When grandchildren and grandparents live far away from one another, they have to work a little harder to maintain a strong relationship. Here are some ideas for nurturing this important bond, long-distance.Phone.
Plan a regularly scheduled phone time each week, such as Saturday mornings or Sunday nights. That way, phone calls are for updates, not crises. A speaker phone allows for conversation between several family members. As conversations with very young children are usually one-sided, grandparents can try singing or telling a story. Avoid asking "yes and no" questions. Instead try open-ended questions, like "Tell me about…" Put grandparents’ phone numbers on a push button on the phone, so young children can call anytime they feel like a chat. For older children, grandparents might schedule a call to just one grandchild at a time and not just for a birthday or special occasion.

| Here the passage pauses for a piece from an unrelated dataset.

1.46, C129 1.46, Sn113 2.07", "N137": "C136 1.46, C138 1.46, Sn113 2.07"}, "bader_charges_e": {"H101": 0.63, "H109": 0.64, "Sn113": 1.92, "N128": -1.22, "N137": -1.21, "sum over the atoms from the gas": 0.21}, "gap_eV": {"r²SCAN+rVV10": 4.13, "HSE06-D3(BJ)": 5.15}, "dipole_e_Å": 1.27}, {"state": "the path's start", "is": "no minimum, but the point from which DFT's free relaxation began, as the potential's search placed it", "energy_eV": -0.41, "lengths_Å": {"H109–N137": 2.36, "Sn113–O105": 4.9, "O105–H109": 0.97, "Sn113–N137": 2.08}}, {"state": "the path's end", "is": "a minimum", "energy_eV": -2.01, "lengths_Å": {"H109–N137": 1.02, "Sn113–O105": 2.09, "O105–H109": 2.14, "Sn113–N137": 2.32}, "bonded_neighbours_Å": {"O105": "Si81 1.58, Sn113 2.09", "H109": "N137 1.02", "Sn113": "O105 2.09, N128 2.10, N146 2.11, N137 2.32, C115 2.22", "N137": "H109 1.02, C138 1.47, C136 1.48, Sn113 2.32"}, "bader_charges_e": {"O105": -1.56, "H109": 0.43, "Sn113": 2.06, "N137": -1.11}, "gap_eV": {"r²SCAN+rVV10": 3.53, "HSE06-D3(BJ)": 4.41}, "dipole_e_Å": 0.56}, {"state": "the surface after the step", "is": "a minimum", "lengths_Å": {"Sn113–O105": 1.96}, "bonded_neighbours_Å": {"O105": "Si81 1.59, Sn113 1.96", "Sn113": "O105 1.96, N128 2.06, N146 2.07, C115 2.20"}, "bader_charges_e": {"O105": -1.54, "Sn113": 1.98}, "gap_eV": {"r²SCAN+rVV10": 3.84, "HSE06-D3(BJ)": 4.81}, "band_edges_from_the_vacuum_eV": {"r²SCAN+rVV10": {"highest_filled": -5.32, "lowest_empty": -1.48}, "HSE06-D3(BJ)": {"highest_filled": -5.96, "lowest_empty": -1.16}}, "dipole_e_Å": 0.98}, {"state": "the leaving gas", "is": "a molecule of C₂H₇N", "lengths_Å": {"H109–N137": 1.01}, "bonded_neighbours_Å": {"H109": "N137 1.01", "N137": "H109 1.01, C136 1.45, C138 1.45"}, "bader_charges_e": {"H109": 0.34, "N137": -1.03}, "homo_lumo_gap_eV": {"r²SCAN+rVV10": 5.15, "HSE06-D3(BJ)": 5.6}}]}, "structures": {"about": "Positions in Å of the reacting groups and the atoms that hold them, with the vacuum along +z. The minima and saddles are r²SCAN+rVV10's.", "the path's start": "Si81 5.07 12.32 12.86; O105 4.81 11.68 14.32; H109 5.28 11.92 15.14; Sn113 5.76 13.16 18.89; C114 5.09 15.41 17.05; C115 5.87 15.28 18.36; C116 5.17 16.06 19.47; C117 7.30 15.80 18.17; H118 4.06 15.06 17.15; H119 5.05 16.47 16.75; H120 5.57 14.86 16.23; H121 5.70 15.99 20.42; H122 5.11 17.12 19.20; H123 4.15 15.70 19.63; H124 7.25 16.86 17.87; H125 7.84 15.27 17.39; H126 7.89 15.75 19.09; C127 7.41 13.67 21.41; N128 6.80 12.66 20.57; C129 6.43 11.49 21.35; H130 6.75 14.01 22.23; H131 7.71 14.55 20.83; H132 8.32 13.28 21.89; H133 5.93 10.75 20.72; H134 5.75 11.73 22.18; H135 7.32 11.03 21.79; C136 7.55 12.19 16.72; N137 6.24 11.92 17.30; C138 6.17 10.51 17.72; H139 7.60 13.23 16.36; H140 7.73 11.54 15.86; H141 8.38 12.03 17.42; H142 6.31 9.85 16.85; H143 5.19 10.30 18.15; H144 6.94 10.25 18.46; C145 3.28 12.87 20.59; N146 3.89 12.48 19.33; C147 2.92 12.20 18.30; H148 4.05 13.13 21.32; H149 2.70 12.03 21.01; H150 2.60 13.72 20.49; H151 2.25 13.05 18.09; H152 3.43 11.93 17.37; H153 2.29 11.35 18.59", "the path's end": "Si81 4.99 12.32 12.80; O105 4.81 11.64 14.21; H109 6.06 10.05 14.92; Sn113 4.55 11.79 16.28; C114 3.95 14.64 15.38; C115 4.81 13.98 16.46; C116 4.30 14.44 17.83; C117 6.26 14.39 16.25; H118 2.90 14.37 15.46; H119 4.01 15.73 15.50; H120 4.29 14.42 14.37; H121 4.87 14.03 18.66; H122 4.37 15.53 17.87; H123 3.25 14.17 17.99; H124 6.33 15.48 16.29; H125 6.64 14.08 15.28; H126 6.93 14.00 17.03; C127 5.83 11.70 19.06; N128 4.70 11.24 18.30; C129 4.05 10.14 18.98; H130 5.51 12.13 20.03; H131 6.37 12.49 18.53; H132 6.55 10.90 19.30; H133 3.22 9.74 18.40; H134 3.65 10.46 19.95; H135 4.74 9.30 19.19; C136 7.59 11.08 15.79; N137 6.32 10.34 15.87; C138 6.41 9.16 16.74; H139 7.51 11.85 15.02; H140 8.41 10.40 15.53; H141 7.80 11.54 16.75; H142 7.24 8.52 16.42; H143 5.48 8.60 16.70; H144 6.58 9.48 17.76; C145 1.58 11.43 16.84; N146 2.62 11.00 15.91; C147 2.61 9.55 15.70; H148 1.58 12.52 16.92; H149 1.69 11.01 17.85; H150 0.60 11.12 16.45; H151 1.64 9.25 15.28; H152 3.38 9.27 14.98; H153 2.76 8.97 16.62"}, "run_times": ["search for the step's paths with the learned potential PET-MAD and D3(BJ) (153 atoms): 8,443 s on 16 vCPUs (AMD EPYC).", "first guesses at the step's saddles with the learned potential PET-MAD and D3(BJ) (153 atoms): 1,155 s on 16 vCPUs (AMD EPYC).", "searches for saddles and their ends with a learned potential, and not DFT, 3 runs (153 atoms): 46 to 219 s each on one shared H100.", "turning groups about their bonds, with no energies: 5 s on 4 vCPUs (AMD EPYC).", "relaxations with a learned potential, and not DFT, 2 runs (143 to 153 atoms): 28 to 51 s each on one shared H100.", "checks of the proposed structures with the learned potential PET-MAD and D3(BJ), 2 runs (153 atoms): 82 to 261 s each on 8 vCPUs (AMD EPYC, Intel Xeon).", "r²SCAN+rVV10 relaxation in our DFT code, with the learned potential PET-MAD choosing the steps, 10 runs (112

Mail. Young children love receiving mail so frequent postcards, letters, cards, and packages are always welcome. Supply grandchildren with stamped, addressed envelopes for easy return mail. An Illinois grandmother sends a subscription to a children’s magazine to her granddaughter in Michigan. The three year old proudly brings past issues out whenever her grandmother visits. And the magazine's arrival is always a reminder of Nana. One grandfather knows his grandson’s passion is baseball, so he sends him appropriate articles, books and other items of interest on that subject regularly. Make letters fun by writing in secret code. Communicating by e-mail with older kids is a quick and easy way to keep in touch. For those grandparents who don’t know how, it’s worth learning (maybe your grandchild can teach you!).
Photos. Have photos of grandparents readily available. Indestructible photo albums can hold pictures for frequent viewing by young children. Display photos of grandparents in children’s rooms. One Philadelphia toddler, following the format in "Good Night, Moon," says goodnight to everything in his room each night—including a photo of his grandparents.
Audio tapes. Grandparents can sing, tell jokes, play a musical instrument, tell a story (how about when Mom or Dad was little?) or read a book aloud on tape to the delight of grandchildren miles away.
Videos. Exchange videos frequently. An annual videotape of all the best clips of the year makes a great gift for grandparents. Grandparents can send a video tour of their home before a visit or one showing highlights of their last visit.
Visits. Take part in each others’ everyday routines—grandparents visit their grandchild’s school; grandchildren do errands or visit Grandma at work. Have a special place in the grandparents’ house just for the grandchildren. A shelf, drawer, closet or room can hold age-appropriate toys, both new and those used by the child’s parent. Rituals are important in cementing relationships. Whenever an Arizona grandmother gets together with her Illinois grandchildren, they always make banana splits!